China’s representative said the international community currently was “at the crossroads of war and peace”. Any unilateral actions ran counter to the principles enshrined in the Charter, which protected Syria’s sovereignty, territorial integrity and independence. Urging all parties to remain calm and avoid any actions that would escalate the situation, he called on the international community to never waver in supporting peaceful efforts to settle the conflict promptly, justly and peacefully.
The representative of Kazakhstan said it was time to tap into all the tools of preventive diplomacy to escape the consequences of military action. Like several other speakers, he agreed with the Secretary-General that the situation must not be allowed to spiral out of control, and appealed to Council colleagues to “go the extra mile” towards restoring unity and to “turn our words into real deeds”.

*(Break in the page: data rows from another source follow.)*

Computed values

| formula | symmetry | case | theory | remark | result | measured |
|---|---|---|---|---|---|---|
| Sc₃Al₂InN₆ | C2/m | biaxially strained by -1.5% in the (001) plane | PBE0 | - | calculated lowest direct bandgap 2.632 eV | - |
| antimony(III) selenide | Pnma | - | PET-OMAD-S+D3(BJ) (machine-learned potential) | - | average volume per atom 24.6 Å3/atom | volume = 27.09 Å³/atom (diffraction) |
| CuAg2Sn | Fm-3m | - | SevenNet-l3i5 (machine-learned potential) | - | elastic stiffness constant C11 80.01 GPa; elastic stiffness constant C12 100.1 GPa; elastic stiffness constant C44 23.26 GPa | - |
| CaGa2P2 | P63/mmc | at 2 GPa | PBE | - | volume change -2.922 % | - |
| RbCuO | I4/mmm | started as I-4m2 | revPBE+D3(BJ) | - | energy relative to the I4/mmm phase 0.00 meV/atom | - |
| RhCoPt2 | C2/m | +2% uniaxial strain along [001], other dimensions held | PBEsol | - | mean distance to the closest neighbouring atom 2.665 angstrom; shortest Pt–neighbor distance in the first coordination shell 2.657 angstrom; distance from Pt to its farthest first-shell neighbor 2.757 angstrom | - |
| Ba₂Bi₂O₂Se₃ | C2/m | uniaxially strained by +0.75% along [010] | PBE | doubtful | hole conductivity effective mass (directional harmonic mean) 0.427 mₑ | - |
| CuMn₄FeS₈ | F4̄3m | - | LDA | - | average DOS within approximately ±0.4 eV of the Fermi level 0.689 states/eV per atom; spin polarisation in the vicinity of the Fermi level -8.51 %; maximum site-projected spin moment 2.192 μ_B | - |
| Y3GaO6 | Cmc21 | - | PBEsol | - | calculated lowest direct bandgap 3.862 eV | band gap = 5.49 eV (powder, UV-visible absorption) |
| Sb₂Al₃As₅ | R3m | - | LDA | - | average volume per atom 25.5 Å3/atom | - |
| VSn₂S₆ | - | atomically thin sheet | LDA | - | calculated band-gap energy 0.00 eV | - |
| TaC | R3m | - | revPBE | doubtful: it includes the strain energy of another functional's geometry | ΔH_f 0.23 eV/atom | TaC (Fm-3m): formation enthalpy = -144.1 kJ/mol (298 K) |
| zinc-blende gallium(III) arsenide | - | uniaxially strained by +3% along [110] | RPBE | - | average volume per atom 25.6 Å3/atom | unstrained GaAs (F-43m): volume = 22.59 Å³/atom (diffraction) |
| CuGaSn₂O₆ | Pmm2 | lattice fixed to that of CuInSn₂O₆ | HSE03 | - | calculated band-gap energy 0.00 eV | - |
| Zr₃HfO₈ | I4̄2m | - | PBEsol | - | average volume per atom 11.0 Å3/atom | - |
| Nb₃AsP₂ | Cm | Cm atomic arrangement with 25% mixed pairs | PET-MAD-S 1.6 (machine-learned potential) | - | G_H 97.39 GPa; E_Hill 244.1 GPa; Poisson's ratio (Hill) 0.253; longitudinal sound speed in the polycrystalline material 6.501 km/s; aggregate shear-wave velocity V_S 3.737 km/s; Debye temperature (elastic) 485.4 K | - |
| Hf₃Zr₄C₂N₅ | I4mm | biaxially strained by -0.8% in the (001) plane | PBEsol | - | perpendicular strain ε_⊥ along the (001) normal 0.346 % | - |
| TaVMoO8 | Cm | -4.5% biaxial strain in the (100) plane, other dimensions held | PET-OMat-S (machine-learned potential) | - | E_strained − E_unstrained 60.51 meV/atom; average of the two in-plane principal stresses (tension taken as positive) -18.00 GPa | - |
| pyrite copper disulfide | - | uniaxially strained by -2% along [111] | r2SCAN | - | average DOS within approximately ±0.4 eV of the Fermi level 0.496 states/eV per atom; E_strained − E_unstrained 2.720 meV/atom; uniaxial stress σ (positive in tension) -2.568 GPa | - |
| Cs₄ClBr₃ | Cmmm | biaxially strained by -1.5% in the (001) plane | PET-MAD-S 1.6 (machine-learned potential) | - | average volume per atom 38.2 Å3/atom | - |
| zirconium(IV) sulfide | - | atomically thin sheet | HSE06 | - | IP 7.04 eV | - |
| SrMg₂Bi₂ | P3̄m1 | uniaxially strained by -2.4% along [112̄0] | PBEsol | - | E_strained − E_unstrained 3.423 meV/atom; uniaxial stress σ (positive in tension) -1.396 GPa | - |
| TiWCu₃Ni₃ | Pmm2 | - | rSCAN | - | calculated band-gap energy 0.00 eV | - |
| InAlSb2 | R3m | at 8 GPa | revPBE | - | calculated lowest direct bandgap 1.152 eV | - |
| Ba₂HfZrO₆ | P4/mmm | - | PBE0@PBE | - | calculated lowest direct bandgap 6.093 eV | - |
| monoclinic hafnium dioxide | - | - | PBEsol | - | calculated band-gap energy 3.86 eV | band gap = 5.8 eV (monoclinic) |
| WMoO₆ | P4mm | biaxially strained by -1% in the (001) plane | MACE-MPA-0 (machine-learned potential) | - | average volume per atom 14.4 Å3/atom | - |
| Sn₃SiO₈ | Cmmm | - | GLLB-SC | - | calculated lowest direct bandgap 3.126 eV | - |
| MnP2GeS6 | - | sheet | PBE | - | net spin moment 0.50 Bohr magnetons per atom | - |
| AuIn | P3̄m1 | - | PBEsol | doubtful | average v_F 8.537 10⁵ m/s | - |
| PSe | P3̄m1 | uniaxially strained by +0.75% along [112̄0] | PET-OMat-S+D3(BJ) (machine-learned potential) | - | average volume per atom 19.5 Å3/atom | - |
| HfSSe | P3m1 | - | HSE06@PBE | - | calculated band-gap energy 1.36 eV | - |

Syria’s representative, speaking at the end of the debate, said his Government recognized the use of chemical weapons was a war crime. However, war in itself was a crime and should be prevented. The truth was that three permanent Council members were again dragging the world into conflict and oppression. Noting that the OPCW fact-finding mission, at the invitation of the Syrian Government, was slated to begin its work in the coming hours, he called on the Council to stand against attempts to impose the “rule of the jungle”. If the United States, United Kingdom and France believed they could violate the law by striking Syria, his Government would be forced to invoke Article 51 of the Charter which provided it with a legitimate right to self-defence. “This is not a threat,” he said, “it is a promise.”
Also speaking today were representatives of France, Sweden, Equatorial Guinea, Kuwait, Ethiopia, Netherlands, Poland, Côte d’Ivoire and Peru.
The meeting began at 10:07 a.m. and ended it 12:24 p.m.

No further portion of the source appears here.